§ **What is being asked**
Use the reading text on forgiveness below to answer these questions.
(a) What is the highest number of times that Peter mentions when he asks Jesus about forgiving a church member?
(b) Which two words does the text give for the way "seventy times seven" would have been understood in the Jewish faith?
(c) What reason does the text give for Jesus telling Peter to forgive in this way?

Grace and peace to you from God our Father and from our Lord and Savior Jesus Christ. Amen.

Forgiveness.  One of the most significant tenants of our Christian faith, and probably one of the most difficult aspects of it to embrace and follow.  Jesus tells us today that we are not to forgive in a manner where we’re keeping track of how often we do it. Peter asked Jesus, “If a member of the church sins against me, how many times should I be willing to forgive that person? Should I be willing to forgive them the first time they do something against me? Or maybe two times? Or maybe even up to seven times?” Jesus answers him, “No.  Seventy times seven times you should forgive.”

In the Jewish faith, the phrase “seventy times seven” would have been understood in the way that we understand “infinity,” or we could understand it as “continuously.” Jesus says to Peter, “You’re not to forgive them just a certain number of times–you are to forgive one another continuously and infinitely!” The reason Jesus tells Peter that is because God forgives us continuously and infinitely!

§ **The data**
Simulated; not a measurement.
{"formula": "Ag5Cl5F2", "space_group": "C2/m", "property": "plasma frequency and Fermi velocity", "method": {"name": "r²SCAN", "program": "The DFT code and BoltzTraP2 26.3.1", "known_error": "In our tests on 28 metals, its plasma frequencies missed the measured ones by 13% in the median and were mostly too high, most of all in the magnets Fe and FeSn, at 1.7 and 2.6 times the measured."}, "notes": ["BoltzTraP2 interpolated the bands from 862 irreducible k-points. The sums over the Fermi surface are at 300 K, without spin–orbit coupling. The plasma frequency is Drude's, unscreened. All electrons are taken to have one mean free path λ, which isn't calculated. Correlations that make electrons heavier are left out.", "These are the figures of the magnetic order that is given, and can change much with that order.", "The remaining notes are on the crystal's structure and ground state.", "Without a U, r²SCAN can turn an insulating oxide or halide with moments into a metal.", "r²SCAN can give a metal moments that are too large, or that the real one lacks, and can choose the wrong order."], "caution": "Some of these results are doubtful; see the notes after them.", "structure": {"cell": {"a": 12.761, "b": 3.653, "c": 10.675, "beta": 85.82}, "sites": [["Ag", "2a", 0, 0, 0], ["Ag", "4i", 0.118, 0, 0.6028], ["Ag", "4i", 0.3754, 0, 0.7462], ["Cl", "2d", 0, 0.5, 0.5], ["Cl", "4i", 0.2501, 0, 0.3388], ["Cl", "4i", 0.3665, 0, 1.0043], ["F", "4i", 0.0173, 0, 0.2348]], "relaxed_in": "r²SCAN", "starting_structure": "a calculated one from the Alexandria database"}, "values": {"plasma_frequency_eV": 1.69, "rms_fermi_velocity_1e5_m_per_s": 2.54, "resistivity_times_mean_free_path_1e-16_ohm_m2": 48.9, "lowest_plasma_frequency_eV": 0.05, "highest_plasma_frequency_eV": 2.89, "resistivity_times_mean_free_path_along_best_axis_1e-16_ohm_m2": 17.6, "resistivity_times_mean_free_path_along_worst_axis_1e-16_ohm_m2": null}, "ground_state": {"method": "r²SCAN", "program": "dft", "energy_above_hull_meV_per_atom": 21, "magnetic_order": "antiferromagnetic"}, "notes_on_the_results": {"notes": ["The plasma frequency is 2.89 eV along b, 0.50 along a and 0.05 normal to the ab plane, with a root mean square of 1.69. On their own k-mesh, these sums have 0.35 states per eV and atom at the Fermi level.", "The resistivity times λ is 17.6 × 10⁻¹⁶ Ω m² along b, 221 along a and 32000 normal to the ab plane, with a harmonic mean of 48.9. A product of over 999 isn't given as a value, since it is only rough, and the k-mesh's noise can make it far too low.", "A plasma frequency under 0.2 eV may be mostly the k-mesh's noise.", "Its free electrons move almost only along one direction. Such a metal often opens a gap by a Peierls distortion, which needs a larger cell or less symmetry than the relaxation allows."]}, "run_times": {"this_property": ["r²SCAN single point with band energies, 14 runs (24 atoms, 200 k-points, spin-polarised): from 54 s to 1.9 min (both of those: bands at 160 k-points) on 16 vCPUs, summing to 20 min.", "BoltzTraP2, band interpolation and Boltzmann transport, 4 runs (24 atoms): from 3 s (14 bands, 50 irreducible k-points) to 6 s (16 bands, 862 irreducible k-points) on 4 vCPUs, summing to 16 s.", "Together these used 5.4 vCPU-hours."]}}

§ **Result of the task**
(a) Seven
(b) "Infinity" and "continuously"
(c) God forgives us continuously and infinitely.